A Treatise on Friendship by Cicero · 1:44am Apr 27th, 2018

When you struggle to come up with new ideas, it can help to go back to the beginning. And here is one of the best philosophical treatises on friendship by Cicero, one of the greatest statesmen and orators of all time. Within these pages are truths universal to all beings that feel friendship, and may aid your own story writing or just living in life day to day.

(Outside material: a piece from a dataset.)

Cu2GeTe2S (Imm2, No. 44) was studied in DFT-r2SCAN, where its heat of formation equals -0.17 eV atom⁻¹. Sc2RuSn (F-43m) was studied in DFT-r2SCAN, where its B_0 equals 125 GPa. Within r²SCAN+rVV10, Be5PoTe4 (I-4m2, No. 119) is found to have a magnetization M of 0.00 μ_B/atom. CuAgP4 (P21) was studied in DFT-HSE06, where its theoretical minimum vertical gap between the valence and conduction bands equals 1.58 eV. Within harmonic phonons (r²SCAN, with PBEsol+U's Born charges), Ca2CuZnAl2Sb2O12 (P42/n, No. 86) is found to have a r2SCAN wavenumber of the lowest Γ-point optical phonon (negative when imaginary) of 107 cm-1, an ω_max(Γ) (r2SCAN, no LO-TO splitting) of 746 cm-1, a r2SCAN minimum phonon frequency ω_min over cell-doubling modes (< 0 if imaginary) of 88 cm-1, a phonon ω_min (r2SCAN, negative if imaginary, else 0) of 0 cm-1, a highest lattice vibrational frequency from the r2SCAN meta-GGA of 775 cm-1 and an average phonon frequency (r2SCAN) of 389 cm-1. Within HSE06+D3, CsZnInAs2 (Pnma) is found to have a magnetization M of 0.00 μ_B/atom. WMoO6 (P-1) was studied in DFT-r2SCAN, where its B_0 equals 39 GPa. Within DFT-HSE06, FeRuSi2 (P21, No. 4) is found to have a theoretical minimum vertical gap between the valence and conduction bands of 0.57 eV. In2TeSe4 (C2/m, No. 12) was studied in r²SCAN+rVV10, where its theoretical density equals 5.55 g/cc, its E_compound − E_competing phases equals 16 meV atom⁻¹ and its E_coh equals 3.12 eV atom⁻¹. indium antimonate (InSbO4) (P21/c, No. 14) was studied in DFT-HSE06, where its theoretical minimum vertical gap between the valence and conduction bands equals 2.74 eV. TiV2O7 (P1, No. 1) was studied in r²SCAN+U, where its volume per atom equals 11.9 Å³/atom. Cu2PdO3 (Cccm, No. 66) (temperature: 300) was studied in Boltzmann equation in PET-MAD, on a structure that the potential relaxed and DFT didn't, where its coherence (tunnelling) conductivity normalised to total κ_L at 300 K (BTE, MLIP force constants) equals 2.05 %, its MLIP-BTE ratio of four-phonon to total scattering for heat-conducting modes at T = 300 K equals 9.3 %, its phonon mean-free-path at a normalised accumulated thermal conductivity of 0.5 at 300 K (Peierls–Boltzmann equation, ML interatomic potential) equals 85.0 nm, its a-axis lattice thermal conductivity at 300 K (BTE, machine-learned potential) equals 32.43 W/m-K, its lattice thermal conductivity along the b axis at 300 K from the Boltzmann transport equation with a machine-learning potential equals 23.19 W/m-K and its c-axis lattice thermal conductivity at 300 K from the Boltzmann transport equation with a machine-learned potential equals 28.99 W/m-K.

http://www.gutenberg.org/files/2808/2808-h/2808-h.htm

Indeed, to quote Cicero himself:

" 6. Now friendship may be thus defined: a complete accord on all subjects human and divine, joined with mutual goodwill and affection. And with the exception of wisdom, I am inclined to think nothing better than this has been given to man by the immortal gods. There are people who give the palm to riches or to good health, or to power and office, many even to sensual pleasures. This last is the ideal of brute beasts; and of the others we may say that they are frail and uncertain, and depend less on our own prudence than on the caprice of fortune. Then there are those who find the "chief good" in virtue. Well, that is a noble doctrine. But the very virtue they talk of is the parent and preserver of friendship, and without it friendship cannot possibly exist."

Comments ( 1 )

Sorry to snipe, but doesn't "a complete accord on all subjects human and divine" mean "a friend agrees completely with you about everything"?

(Still a better treatment of friendship than Plato's Lysis, though.)